By Sid Perkins
Gravel-lined streambeds remain relatively unscathed by many floods, according to a new model. This finding may make ecological and hydrological effects of deluges easier to predict.
The surface layers of gravel-lined streambeds often have higher proportions of large rocks than does the underlying sediment. This armor of stones provides a habitat for aquatic insects and juvenile fish, says Peter R. Wilcock, a geomorphologist at Johns Hopkins University in Baltimore. It also influences how much sediment can be swept away from the streambed as well as the rate at which water is exchanged between the stream and the porous strata beneath and beside it.
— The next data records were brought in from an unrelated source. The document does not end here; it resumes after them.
DFT results

We ran r2SCAN on orthorhombic Cu5AgAu4 (space group Pmmm, orthorhombic) and found that its calculated band gap with spin-orbit coupling is 0.00 eV.

When orthorhombic ordered Mg0.5Zn1.5Cu (space group Cmcm, orthorhombic) is calculated with r2SCAN, the interband ε2 (0.5 eV) is 105, the interband ε2 (0.75 eV) is 65, the interband ε2 (1 eV) is 45, the interband ε2 (1.25 eV) is 30, the interband ε2 (1.5 eV) is 25 and the interband ε2 (2 eV) is 21.

When inverse spinel CoGa2O4 (space group Imma, orthorhombic) is calculated with HSE06, the sizes of the largest moments within atomic spheres (Co) is 2.60 μB.

We ran r²SCAN+U on FeInNpO6 (space group P42nm) and found that its effective density of valence states at 300 K is 2.5e+21 per cm³, its distance to the next valence band of its spin is 0.00 eV and its distance to the valence top of the other spin is 0.34 eV.

We ran r²SCAN+rVV10 on In2U3Se6 (space group C2/m) and found that its states at Fermi level with spin-orbit coupling is 0.51 per eV per atom.

We ran r2SCAN on Zr4Mn (space group I4/m) and found that its volume is 21.1 Å³ per atom.

We ran HSE06 on triclinic C4H10NO5P (space group P-1, triclinic) and found that its calculated band gap is 7.79 eV.

When orthorhombic ThMoB4 (space group Cmmm, orthorhombic) is calculated with r2SCAN, the energy of formation is -0.60 eV per atom.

The faster water flows, the more sand and stones it can carry, and the larger those stones can be. Therefore, scientists have speculated that streambeds lose their pavement of large stones during floods but regain it as water levels and flow speeds return to normal. There’s been, however, a dearth of field data supporting or refuting that presumption, says Wilcock.
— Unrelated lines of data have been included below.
DFT results

## NaLi4NBr2 [R-3m]
LDA results
calculated band-gap energy: 1.39 eV

## SnGe [R-3m], at 2 GPa
PET-MAD-S 1.6 (machine-learned potential) results
volume: 28.3 A^3/atom

## La2Sc2InN5 [R3m]
r²SCAN+D3(BJ) results
volume: 14.2 A^3/atom

## O1-nickel dioxide, sheared by +3% between the [11-20] and [0001] axes
rVV10 results
remark: doubtful: it relaxed to a cell whose proportions differ from the given one's by over 8%
elastic strain energy: 0.335 meV/atom
shear component of the stress tensor: 0.358 GPa

## Sc2SeS [R-3m]
r²SCAN results
bulk resistivity at room temperature: 47.8 micro-ohm cm

## Sr2SCl2 [R-3m], using the Sr2SBr2 cell parameters
PET-OMAD-S+D3(BJ) (machine-learned potential) results
remark: without LO-TO splitting
highest optical phonon frequency at Γ: 236 cm⁻¹

## LaY2NO2 [P-3m1]
PBEsol results
shear modulus (VRH average): 102.2 GPa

Although it’s easy for scientists to collect samples from a calm stream, it’s more difficult—and sometimes dangerous—to do the same in a torrent.
Now, Wilcock and his Johns Hopkins colleague Brendan T. DeTemple have developed a mathematical model of the pattern of streambed sedimentation. It suggests that bottom armor may persist even during moderate-to-large floods. The model was based on data gathered during laboratory experiments and field observations measuring the amount and size distribution of particles kicked up into suspension by different flows of water.
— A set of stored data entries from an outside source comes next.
First-principles data

1. Cs2MoOF5, slab model of the (100) surface, ~10 Å thick ({110} of the parent cubic lattice), outermost F replaced by Cl: PBEsol mean distance to the closest neighbouring atom 2.224 angstrom, thickness t measured between outermost atomic centres 10.14 angstrom, nearest-neighbor distance between a substituted site and the rest of the film 2.334 angstrom
2. In2SeS, neutral vacant Se site in a sheet, 32-atom supercell, elemental reference states: r²SCAN+D3(BJ)-ATM defect formation enthalpy ΔHf 2.5 eV
3. Pd2CuSn [P4/mmm], substitutional Pb on the Sn site, x_Pb = 12.5%: BLYP mean density of states in a window of roughly ±0.4 eV centred on EF 0.427 states/eV per atom
4. A15 V3Sn [Pm-3n], Ag substituting for V, 1 in 24: r2SCAN lattice parameter a 4.947 angstrom, mean dopant-site bond length (CN = 14) 2.938 angstrom, change in average atomic volume 0.754 %
5. černýite (Cu2CdSnS4), substitutional Mn on the Sn site, 1 of 4 replaced: HSE12s calculated largest spacing between adjacent energy levels near the Fermi level 1.044 eV, calculated energy gap between occupied and unoccupied states 0.000 eV, total spin magnetic moment of the cell 3 μ_B, largest single-site spin moment (m_max) 4.256 μ_B [measured: undoped Cu2CdSnS4 (tetragonal, I-42m): band gap = 1.4 eV]
6. L12 Pt3Sn, substitutional Ge on the Sn site, 1 of 8 replaced: r²SCAN+SOC mean density of states in a window of roughly ±0.4 eV centred on EF 0.330 states/eV per atom
7. anti-CdI2-type Ti2O [P-3m1], Gd substituting for Ti, 1 in 18: optB86b-vdW+U mean density of states in a window of roughly ±0.4 eV centred on EF 0.520 states/eV per atom, spin polarization P close to the Fermi level -4.11 %, total spin magnetic moment of the cell 7.12 μ_B, largest single-site spin moment (m_max) 6.915 μ_B
8. MgY2F8 [C2/m], (010) face, 10.5 Å thick film: HSE06 electron affinity 1.6 eV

The new analyses predict that the median size of particles incorporated within a streambed’s surface rocks changes little over a wide range of water speeds, says Wilcock. Although an individual stone may be swept to a different location, it’s often replaced by a rock of similar size. This constancy could simplify the task of scientists who formulate models to predict how floods will disrupt streambed habitats, he notes. Wilcock and DeTemple describe their findings in the April 28 Geophysical Research Letters.
The new model concurs with field observations showing that many large stones hold their streambed positions even during moderate floods, says Michael A. Church, a hydrologist at the University of British Columbia in Vancouver. In one of his studies, only 30 percent of the larger-than-average stones in a streambed moved during a flood of the size typically experienced there once every 2 years.
Some creatures that live in streams have evolved to tolerate occasional ecological disturbances such as floods, says Martin Doyle of the University of North Carolina at Chapel Hill. The new research suggests that bottom-dwelling organisms, as well as young fish that hunker down along the riverbed, “may have more-permanent homes than we thought they did,” says Doyle.